I'm learning that most writers are extremely critical of their own stuff. Even Stephen King said he threw Carrie into the trash! If that is not encouragement right there I do not know what is! In his book he says things like, “I have spent a good many years since--too many, I think--being ashamed about what I write. I think I was forty before I realized that almost every writer of fiction or poetry who has ever published a line has been accused by someone of wasting his or her God-given talent. If you write (or paint or dance or sculpt or sing, I suppose), someone will try to make you feel lousy about it, that's all.” (pg. 50) I highlight these lines to remind myself I am not alone in these thoughts. People DO and have made me feel lousy about what I write.

I was at a dinner party last year and I was excited about When Love Is Not Enough because it was accepted by Dreamspinner and would finally get published. One person at the party asked about it. (She was an aspiring author and I am not sure as yet of she is published.) When I gave her a description she said something to the affect of, "Oh, you mean you are publishing crap." That comment stuck with me. She thought it was crap because it had sex in it. She thought it was crap because it was not a mainstream book. She thought it was crap because I didn't have a literary agent. Maybe in the eyes of most of the literary world it IS crap, but it is crap that means the world to ME! And not just me, When Love Is Not Enough has meant something to its readers.

This is MY beginning. Stephen King had the sci-fi mags and the short stories he wrote when he was young. He started writing very young where as I DID NOT. (I think I was in high school and beyond when writing became a passion.) He started and he kept on going because it was in his bones. NONE of us know who the next Stephen King will be. Do we? The world didn't know who he was when he was 10, but most of the world does now! Writers have a beginning and as they take each step into the dark unknown they have to have faith in their dream.

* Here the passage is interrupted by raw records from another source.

Simulation summary

[HSE06 hybrid DFT] ruthenium monoboride (RuB) in Immm, no. 71 (remark: doubtful: it includes the strain energy of another functional's geometry): energy of formation = -0.44 eV per atom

DFT results

[r2SCAN] LaAgAs2 in Fmm2: band centre from the Fermi level (filled shells, As 4s) = -10.49 eV, electrons per atom (filled shells, As 4p) = 3.7, band centre from the Fermi level (filled shells, As 4p) = -2.52 eV
[r2SCAN] Sr2NiIr2 in Immm: elastic constant (C44) = 25.6 GPa, elastic constant (C55) = 26.7 GPa, elastic constant (C66) = 44.0 GPa
[r2SCAN+U] PuAm6O12 in R-3: nearest neighbours (Pu–O) = 2.23 Å, nearest neighbours (Am–O) = 2.27 Å
[HSE06] hexagonal AgScSn in P-62m, #189: theoretical band gap = 0.00 eV
[r2SCAN] trigonal Cu2Pd7 in P-31m, #162: resistivity times mean free path along worst axis = 8.42 ×10⁻¹⁶ Ω m²
[r2SCAN] orthorhombic La3Sc2Zn3 in Immm, #71: elastic constant (C44) = 16.6 GPa, elastic constant (C55) = 38.1 GPa, elastic constant (C66) = 39.4 GPa
[r2SCAN] Ba3ScNb2O9 in P-3m1: unscreened plasma energy of free electrons = 2.75 eV, least unscreened plasma energy over polarisations = 2.67 eV, lowest plasmon = 1.22 eV, width of clear window above plasmon = 2.96 eV, sunlight absorbed by an opaque piece = 75 %, daylight through a 10 nm film = 96 %
[r2SCAN+rVV10] CsRb2SbSe4 in I-4: electron mass (in the ab plane) = 1.1 m_e, electron mass (along c) = 1.2 m_e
| formula | symmetry | case | method | remark | result |
|---|---|---|---|---|---|
| Co2ZrSi2 | I4/mmm | - | HSE06 hybrid DFT | - | density of states within about 0.2 eV of the Fermi level 0.286 states/eV per atom |
| Zr3NiLiCuAl3 | P-62c | at 3 GPa | r2SCAN meta-GGA | - | density of states within about 0.4 eV of the Fermi level 0.555 states/eV per atom |
| Co3NiCu2 | P4mm | +0.5% biaxial strain in the (001) plane | r2SCAN meta-GGA | - | volume 11.1 Å³ per atom |
| NbWGe | P4/nmm | on the lattice of ZrWGe | vdW-DF2 | - | density of states within about 0.2 eV of the Fermi level 0.723 states/eV per atom |
| CN6O | Pnma | at 3 GPa | HSE06+D3(BJ) | - | calculated smallest direct gap 4.637 eV; median energy of the optical transitions 7.745 eV |
| C18H12P4 | P-1 | at 2 GPa | HSE06+D3 | - | lattice constant a 5.278 Å; lattice constant b 7.427 Å; lattice constant c 10.01 Å; density 1.545 g/cm³; mean distance to the nearest neighbour 1.199 Å; shortest distance from C to its first shell of neighbours 1.079 Å |
| SrVMnP2 | I-4m2 | - | rVV10 | doubtful | bulk modulus 64 GPa |
| Cu2Co2Al7 | C2/m | - | MACE-MPA-0 (machine-learned potential) | - | shear modulus (Hill average) 58.64 GPa; Young's modulus (Hill average) 151.4 GPa; Poisson's ratio (Hill average) 0.291; longitudinal speed of sound in a polycrystal 6.415 km/s; transverse speed of sound in a polycrystal 3.482 km/s; elastic Debye temperature 485.2 K |
| Mn2FeRh2CoAl2 | P-4m2 | - | DFT (PBEsol) | - | net moment 0.88 μB per atom |
| Cd3HgS3Se | Amm2 | - | DFT (PBEsol) | - | transverse speed of sound in a polycrystal 1.697 km/s; elastic Debye temperature 193.2 K |
| InY2Pd3 | P4/mmm | - | HSE06 hybrid DFT | - | lowest optical phonon at the zone centre (negative if imaginary) 60.28 cm⁻¹ |
| Hg4P6N12S | I-43m | - | HSE06 hybrid DFT | - | calculated band gap 3.42 eV |
| Co4CdIn3 | P4/mmm | - | DFT (PBEsol) | - | energy of formation 0.16 eV per atom |
| Sc2CoSn | P4/mmm | - | r2SCAN meta-GGA | doubtful: it relaxed to a cell whose proportions differ from the given one's by over 8% | lowest optical phonon at the zone centre (negative if imaginary) 121.2 cm⁻¹ |
| Ti5Mo4Cu | P4/mmm | - | PET-OMat-S (machine-learned potential) | - | bulk modulus 151 GPa |
| Fe6GaGe | P-6m2 | - | r2SCAN meta-GGA | - | density of states within about 0.2 eV of the Fermi level 0.540 states/eV per atom; spin polarisation near the Fermi level -27.81 %; largest spin moment on one atom 2.623 μB |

First-principles data

ordered GaTe0.5Se0.25S0.25 (Pm, #6)
functional: PBE
hole mass (harmonic mean over directions): 0.833 m_e

Tl3AsSe2S (Cm), +2.25% biaxial strain in the (001) plane, other dimensions held
functional: PBEsol
hole mass (harmonic mean over directions): 0.329 m_e
energy relative to the unstrained cell: 3.511 meV/atom
mean in-plane stress, positive in tension: 0.875 GPa

SiO2 (P6222, #180), (0001) biaxial strain, ε = +2%
functional: non-SCC DFTB (tight binding)
volume: 13.2 Å³ per atom
experimental value: unstrained SiO2 (P6222): volume 13.23 Å³/atom (diffraction)

Sb2SeTe2, two-dimensional structure
functional: PBEsol
lowest optical phonon at the zone centre (negative if imaginary): 50.59 cm⁻¹

AuCuO4 (Amm2, #38)
functional: PBE
volume: 11.5 Å³ per atom

Sr2BiTaO6 (Pmm2, #25)
functional: rev-vdW-DF2
theoretical band gap: 1.78 eV

Mo2CoS4 (C2/m, #12), (001) biaxial strain, ε = +1%
functional: GFN1-xTB (tight binding)
volume: 16.2 Å³ per atom
experimental value: unstrained Mo2CoS4 (C2/m): volume 15.82 Å³/atom (diffraction)

Hg3Zn5S8 (Pm), +2% uniaxial strain along [010]
functional: Stillinger-Weber (force field)
energy relative to the unstrained cell: 2.363 meV/atom
uniaxial stress, positive in tension: 1.774 GPa

HfSSe, sheet, +0.8% uniaxial strain along a shortest lattice vector
functional: r2SCAN
theoretical band gap: 1.05 eV

HfZrS4, sheet
functional: PBE
mean distance to the nearest neighbour: 2.557 Å
height between the outermost atoms: 2.896 Å
lattice constant a: 3.667 Å
lattice constant b: 6.352 Å
mean distance from the Zr site to its 6 nearest neighbours: 2.573 Å

PbC (R-3m)
functional: MACE-MPA-0 (machine-learned potential)
remark: doubtful: it relaxed to a cell whose proportions differ from the given one's by over 8%
volume: 22.8 Å³ per atom

Ca2MnCoO6 (P4/mmm, #123)
functional: PBEsol
magnetic moment: 0.50 μB per atom

ZrSiO4 (I41md, #109)
functional: PBEsol
theoretical band gap: 2.93 eV
experimental value: ZrSiO4 (I41/amd): band gap 7.1 eV (estimate from synchrotron-excited luminescence spectra)

SnAl2HfO6 (P4/mmm, #123), under 4 GPa pressure
functional: PET-OMAD-S (machine-learned potential)
volume: 9.8 Å³ per atom

Mg5ZnSSe5 (Pm, #6)
functional: PBE
electron effective mass: 0.20 electron masses

SnSi2Ge3 (Cm, #8), ordered Cm structure
functional: r2SCAN
density: 4.614 g/cm³
mean distance to the nearest neighbour: 2.431 Å
lattice constant a: 7.017 Å
lattice constant b: 12.16 Å
lattice constant c: 7.026 Å
β of the conventional cell: 109.4 °

Au3CuSn4 (P2/m, #10)
functional: rSCAN
density of states within about 0.2 eV of the Fermi level: 0.322 states/eV per atom

Co (Fm-3m, #225)
functional: LDA
magnetic moment: 1.58 μB per atom
experimental value: saturation moment per atom 1.7 μB (close-packed cubic)

SnGeSb4Te8 (C2/m), -0.8% biaxial strain in the (100) plane
functional: LDA
theoretical band gap: 0.00 eV

CrMoN2 (P-3m1, #164)
functional: SevenNet-l3i5 (machine-learned potential)
lowest optical phonon at the zone centre (negative if imaginary): 81.64 cm⁻¹

CuPt-ordered In0.5Ga0.5Sb, (0001) biaxial strain, ε = -2%
functional: PBEsol
lowest optical phonon at the zone centre (negative if imaginary): 33.55 cm⁻¹

Sn5S2Se3 (R-3m), -3% uniaxial strain along [100]
functional: PBE
mean transverse strain: 0.954 %

Er3Ni6Si2 (Im-3m, #229)
functional: PBE
lattice constant a: 8.710 Å

InNaO (P-42m, #111)
functional: PBEsol
formation energy: -0.72 eV per atom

Calculations on ordered Ga₀.₅Al₀.₅N [P4/nmm, #129] with hybrid DFT (HSE06) yield a calculated band gap of 3.39 eV. With evGW@r2SCAN, we obtain for Na₄BaBi₂ [R3̄m, #166] a calculated band gap of 0.96 eV. With DSH, we obtain for ordered In₀.₅Al₀.₅P₀.₅As₀.₅ [R3m, #160] (-0.5% isotropic strain within the (0001) plane) a calculated band gap of 2.16 eV. Calculations on InTiGa2 [P4/mmm] with DFT (PBEsol) yield a calculated band gap of 0.00 eV. In experiments on CoAs (Pnma), the band gap is 0 eV (metallic, no gap). With DFT (LDA), we obtain for cobalt monoarsenide (CoAs) [Pnma, #62] a calculated band gap of 0.00 eV. With HSEsol, we obtain for ZnGa3Si4 [Imm2] a calculated band gap of 0.00 eV. Calculations on LaYRu₂Co₂B₄ [C222, #21] with DFT (r2SCAN) yield a calculated band gap of 0.00 eV. Measurements on unstrained SnTe (Fm-3m) find a band gap of 0.18 eV. Calculations on beta-tin monotelluride (+1% axial strain in the [110] direction) with HISS+SOC yield a calculated band gap of 0.00 eV. With HSE06+D3(BJ), we obtain for ReMoS₃Te [P3m1, #156] (at p = 6 GPa) a calculated band gap of 0.00 eV. With DFT (r2SCAN), we obtain for PbGe3O8 [Cmmm] (on the lattice of SnGe3O8) a calculated band gap of 1.47 eV. With hybrid DFT (HSE06), we obtain for ZrMoC [P31m, #157] a calculated band gap of 0.00 eV. With DFT (r2SCAN), we obtain for ordered BaSe₀.₅Te₀.₅ [R3̄m, #166] a calculated band gap of 2.05 eV.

Cd5Mg2STe6 (Cm, #8), neutral missing Te atom (site 1 of 6), 28-atom cell, μi = μi(pure element) by optB88-vdW (remark: doubtful: it includes the strain energy of another functional's geometry) → formation energy 2.5 eV
CoRu3 (P63/mmc, #194), (0001) surface plane, thickness t = 6.2 Å by DFT (r2SCAN) → surface energy 2.7 J/m²
Ni2BaSi (Pmmn, #59), (100) surface plane, thickness t = 8.0 Å by DFT (r2SCAN) → work function 2.7 eV
ordered Sn0.5Ge0.5S0.375Se0.625 (Pm, #6), Se-site Sb (site 4 of 5), substitution level 1/10 by r²SCAN+rVV10 (remark: doubtful) → net spin moment of the cell 0.328 μB, largest spin moment on one atom 0.047 μB
InRh2Ba (R-3m, #166), (10-10) surface plane, thickness t = 6.7 Å by r²SCAN+SOC → work function 3.2 eV
β-boron oxide, O-site P (3-fold site), substitution level 1/18 by hybrid DFT (HSE06) → calculated widest gap near the Fermi level 4.605 eV, calculated gap between filled and empty levels 2.788 eV, net spin moment of the cell 1 μB, largest spin moment on one atom 0.317 μB [experiment: undoped B2O3 (amorphous): optical gap = 7.2 eV (UV absorption edge)]
yttrium fluoroselenide (P63/mmc, #194), (10-10) surface plane, thickness t = 7.0 Å by hybrid DFT (HSE06) → surface energy 0.7 J/m²
Al3GaN3P (Pm, #6) by DFT (r2SCAN) → lattice constant a 5.326 Å, lattice constant b 3.291 Å, lattice constant c 5.803 Å, density 3.652 g/cm³, mean distance to the nearest neighbour 1.952 Å, mean distance from P to its 4 nearest neighbours 2.239 Å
manganese phosphorus trisulfide (MnPS₃) [C2/m], biaxially strained by +1% in the (001) plane by vdW-DF -> largest on-site spin moment 4.389 μ_B [measured: unstrained MnPS3 (monoclinic layered, antiferromagnetic, C2/m): ordered moment 4.43 μB (for Mn, neutron powder diffraction)]
MnP₂GeS₆, isolated sheet, cell parameters taken from MnP₂GeSe₆ by PBE -> largest on-site spin moment 4.266 μ_B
Calculated properties

r2SCAN0 gives Cd3PbSeTe3 (space group P3m1, trigonal) (cell parameters taken from Cd3HgSeTe3) a calculated band gap of 1.89 eV. HSE06 hybrid DFT gives Si3GeC4 (space group Amm2, orthorhombic) a calculated band gap of 2.86 eV. WC predicts that AgAlS2 (space group P42/m) (remark: doubtful: it relaxed to a cell whose proportions differ from the given one's by over 8%) has a calculated band gap of 2.75 eV. Measurements on AgAlS2 (chalcopyrite, I-42d) find a band gap of 3.13 eV. HSE06 hybrid DFT predicts that polar orthorhombic ZrO2 (under biaxial strain of +1.5% in the (010) plane) has a calculated band gap of 5.51 eV. Experimentally, unstrained ZrO2 (P21/c) has a band gap of 5.5 eV. HSE06 hybrid DFT gives NbZrW2C4 (space group Imma, orthorhombic) (ordering with Imma symmetry, 46% of pairs unlike) a calculated band gap of 0.00 eV. HSE06 hybrid DFT gives WCoNi2Ge2 (space group P4mm) a calculated band gap of 0.00 eV. MS0 gives NbAu5 (space group Cmmm, orthorhombic) (+2% equibiaxial strain in (001), other strain components zero) a calculated band gap of 0.00 eV. SCAN predicts that OsSe4 (space group C2/m, monoclinic) has a calculated band gap of 0.00 eV. HSE06 hybrid DFT gives Ba2ScBiO6 (space group R-3, rhombohedral) a calculated band gap of 3.64 eV. HSE06 hybrid DFT predicts that CdZnTe2 (space group P4/mmm, tetragonal) has a calculated band gap of 0.00 eV. DFT-LDA predicts that Cd2STe (space group R3m, rhombohedral) has a calculated band gap of 0.00 eV. HISS predicts that Rh2Pd3Pt3 (space group C222, orthorhombic) has a calculated band gap of 0.00 eV.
{"formula": "tetragonal LaNO4", "sg": "I41/amd, No. 141", "case": "(110) facet, 10.0 Å thick", "xc": "PBE0@PBE", "calculated lowest direct bandgap [eV]": 6.063}
{"formula": "monoclinic LaCu2InO4", "sg": "C2/m, No. 12", "xc": "HSE06", "calculated lowest direct bandgap [eV]": 2.450}
{"formula": "alpha-magnesium dichloride", "xc": "HSE06@PBE", "calculated lowest direct bandgap [eV]": 6.933, "experiment": "band gap 9.2 eV"}
{"formula": "tetragonal MgAs2O6", "sg": "P42/mnm, No. 136", "case": "(100) facet, 4.5 Å thick", "xc": "HSE06@PBE", "calculated lowest direct bandgap [eV]": 4.310}
{"formula": "Cd2SeTe", "sg": "R3m", "case": "(11-20) surface, 6.7 Å film", "xc": "HSE06@PBE", "calculated lowest direct bandgap [eV]": 2.147}
{"formula": "trigonal ScGe2SbSe5", "sg": "P3m1, No. 156", "xc": "LDA", "calculated lowest direct bandgap [eV]": 0.700}
{"formula": "B4N2PAs", "sg": "P3m1", "case": "(11-20) surface, 7.4 Å film", "xc": "PBE", "remark": "doubtful: the cells may differ in a second way, such as a distortion that only some of them made, so their differences needn't come from the stated change", "calculated lowest direct bandgap [eV]": 0.853}
{"formula": "monoclinic GaAl3As3Sb", "sg": "Cm, No. 8", "case": "(010) facet, 4.1 Å thick", "xc": "LDA", "calculated lowest direct bandgap [eV]": 1.727}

Calculated properties

## CsRbMg4Hg4As6 (Fmmm)
LAK results
remark: doubtful: it includes the strain energy of another functional's geometry
ΔE<sub>mix</sub> vs. Pmmm CsMg<sub>2</sub>Hg<sub>2</sub>As<sub>3</sub> and Pmmm RbMg<sub>2</sub>Hg<sub>2</sub>As<sub>3</sub>: 1.227 meV per atom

Calculated properties

Fe3Mn13 [Amm2] ((100) plane strained biaxially by +2.4%) was studied in DFT-PBEsol (remark: doubtful), where its magnetic moment equals 0.06 μB per atom.
Within DFT-PBEsol, Fe2Si [P-3m1] (-1% biaxial strain in the (0001) plane) is found to have a density of states within about 0.2 eV of the Fermi level of 0.582 states/eV per atom, a spin polarisation near the Fermi level of 53.87 %, a largest spin moment on one atom of 2.505 μB, a magnetocrystalline anisotropy (positive for an easy axis) of -0.034 meV/atom, a magnetocrystalline anisotropy per volume (positive for an easy axis) of -0.531 MJ/m³ and an orbital moment of the most magnetic element of 0.015 μB.
Within rMS-RPBEl, PtPd2Au [P4/mmm] (+1% biaxial strain in the (001) plane) is found to have a volume of 15.4 Å³ per atom.
Mn2GeCl6 [P-31m] was studied in TASK (remark: doubtful), where its electron effective mass equals 4.57 electron masses.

Simulation summary

- Sr11C2N10 (P42/mnm): DFT-r2SCAN electron density-of-states effective mass 0.47 m₀, NC (300 K) 8e+18 cm⁻³, energy separation to the next conduction band 0.38 eV, hole mass 3.0 m₀, density of states effective mass of holes 4.9 m₀, hole effective density of states (Nv) at 300 K 2.7e+20 cm⁻³
- MgBi4O8 (P1): DFT-r2SCAN electron density-of-states effective mass 2.0 m₀, NC (300 K) 6.9e+19 cm⁻³, energy separation to the next conduction band 1.55 eV, hole mass 1.1 m₀, density of states effective mass of holes 2.8 m₀, hole effective density of states (Nv) at 300 K 1.2e+20 cm⁻³
- IrLi2Na2O4 (C2/m): DFT-r2SCAN electron density-of-states effective mass 2.6 m₀, NC (300 K) 1e+20 cm⁻³, spacing of the two lowest conduction bands in the spin channel of the CBM 2.19 eV, energy separation to the opposite-spin conduction band minimum 1.90 eV, hole mass 4.5 m₀, density of states effective mass of holes 5.6 m₀
- C3H5CdNO2S (P212121): r2SCAN+rVV10 electron density-of-states effective mass 1.6 m₀, NC (300 K) 5e+19 cm⁻³, energy separation to the next conduction band 0.22 eV, hole mass 1.3 m₀, density of states effective mass of holes 2.4 m₀, hole effective density of states (Nv) at 300 K 9.6e+19 cm⁻³
- SCBO (SrCu2(BO3)2) (I-42m): DFT-r2SCAN electron density-of-states effective mass 3.3 m₀, NC (300 K) 1.5e+20 cm⁻³, spacing of the two lowest conduction bands in the spin channel of the CBM 0.36 eV, hole mass 5.1 m₀, density of states effective mass of holes 11 m₀, hole effective density of states (Nv) at 300 K 9.7e+20 cm⁻³
- TaO(PO4) (Cc): DFT-r2SCAN electron density-of-states effective mass 2.2 m₀, NC (300 K) 8.4e+19 cm⁻³, energy separation to the next conduction band 0.23 eV, hole mass 3.6 m₀, density of states effective mass of holes 9.9 m₀, hole effective density of states (Nv) at 300 K 7.8e+20 cm⁻³
- Rb2ZnH4 (Pnma): DFT-r2SCAN electron density-of-states effective mass 1.4 m₀, NC (300 K) 4.4e+19 cm⁻³, energy separation to the next conduction band 0.00 eV, hole mass 2.7 m₀, density of states effective mass of holes 5.3 m₀, hole effective density of states (Nv) at 300 K 3e+20 cm⁻³
- AmSr2O4 (Pbam): DFT-r2SCAN electron density-of-states effective mass 6.7 m₀, NC (300 K) 4.3e+20 cm⁻³, spacing of the two lowest conduction bands in the spin channel of the CBM 0.00 eV, hole mass 5.7 m₀, density of states effective mass of holes 9.2 m₀, hole effective density of states (Nv) at 300 K 7e+20 cm⁻³
- BiCaNaCl6 (P-31c): r2SCAN+rVV10 electron density-of-states effective mass 3.0 m₀, NC (300 K) 1.3e+20 cm⁻³, energy separation to the next conduction band 0.00 eV, hole mass 11 m₀, density of states effective mass of holes 18 m₀, hole effective density of states (Nv) at 300 K 1.9e+21 cm⁻³
- K2FeAlB2P4O18H2 (P1): r2SCAN+U electron density-of-states effective mass 26 m₀, NC (300 K) 3.2e+21 cm⁻³, spacing of the two lowest conduction bands in the spin channel of the CBM 0.04 eV, hole mass 8.6 m₀, density of states effective mass of holes 8.5 m₀, hole effective density of states (Nv) at 300 K 6.2e+20 cm⁻³
- AgTl2PSe4 (I-4): r2SCAN+rVV10 electron density-of-states effective mass 0.93 m₀, NC (300 K) 2.3e+19 cm⁻³, energy separation to the next conduction band 0.76 eV, hole mass 0.56 m₀, density of states effective mass of holes 0.87 m₀, hole effective density of states (Nv) at 300 K 2e+19 cm⁻³
- Bi2ZrO5 (Pnma): DFT-r2SCAN electron density-of-states effective mass 0.56 m₀, NC (300 K) 1.1e+19 cm⁻³, energy separation to the next conduction band 0.42 eV, hole mass 0.68 m₀, density of states effective mass of holes 0.75 m₀, hole effective density of states (Nv) at 300 K 1.6e+19 cm⁻³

DFT results

HSE run on Y2C6O12 (#12) finished: volume per atom = 18 Å3/atom
r2SCAN+rVV10 run on LiWO3(OH)·H2O (#4) finished: volume per atom = 9 Å3/atom
r2SCAN+rVV10 run on RhBi2 (C2/m) finished: volume per atom = 27 Å3/atom; vs expt.: RhBi2 (P21/c): volume 24.14 Å³/atom (diffraction)
r²SCAN run on TaTiCAs (#164) finished: volume per atom = 14 Å3/atom
r²SCAN run on AuPd2Lu (#123) finished: volume per atom = 17 Å3/atom
r2SCAN+rVV10 run on SnO2 (#12), spin polarisation off finished: volume per atom = 14 Å3/atom; vs expt.: SnO2 (P42/mnm): volume 11.92 Å³/atom (diffraction)
r²SCAN run on Sc3N2S (P63/mmc) finished: volume per atom = 13 Å3/atom
r²SCAN run on RuBa2H4 (#139), spin polarisation off finished: volume per atom = 19 Å3/atom
r²SCAN run on AlBaLi6 (#166) finished: volume per atom = 26 Å3/atom
rev-vdW-DF2 run on LiBeN (P4/nmm) finished: volume per atom = 7 Å3/atom; vs expt.: LiBeN (P21/c): volume 8.58 Å³/atom (diffraction)
vdW-DF3-opt2 run on Zr2PdS4 (#8) finished: volume per atom = 21 Å3/atom
r²SCAN run on La2CaSi2Te2 (#166) finished: volume per atom = 28 Å3/atom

As I have seen elsewhere on the internet, "Most people are not cut out to be astronauts, some are going to be fry-cooks." The same can be said of authors. Not everyone out there is going to write a novel as acclaimed as Gone With The Wind, or The Godfather, but how do we know unless we start?

Stephen King is an amazing author who takes us on HIS personal writing journey in On Writing The book is to show how he was formed. His talent was there, but the book explains in his mind how his craft was shaped over time.

If the gift is in us, we owe to ourselves to put it to use. We must learn and grow and and put to page the stories that form in our minds.

As I write, I have also learned that only other writers appreciate the creativity and loneliness that being an author brings. "Outsiders" want to know where we get our ideas and how we write. But only authors know that sometimes there are no answers for those questions. Sometimes the idea comes out of no where. Sometimes they are two ideas put together. Sometimes the story comes from a mutated for of a childhood memory. Whatever it is, only other writers appreciate it for the "unknown aspect" that it is. I am glad for those other writers I have met through the years. (Although not so happy about meeting the one who called my writing crap.)

I'd like to think I have something powerful to say. I want to reach the world. I want to let people know they matter and they are loved for WHO THEY ARE! If other people call that crap, maybe they just don't understand what it means to have a vision.

That is all I have to say for now. Leave comments, you know I love those!

PS: to all of those people who read and rate WLINE, Thank You! I TRY to "like" a review and read what people think, or even say "glad you liked it" when someone gives me 4 stars (or whatever) but I am finding it harder to do that. For some reason not all people who rate the book can be found. (Maybe it is a privacy setting?) But for those I can't thank personally, I DO THANK YOU! and I do notice.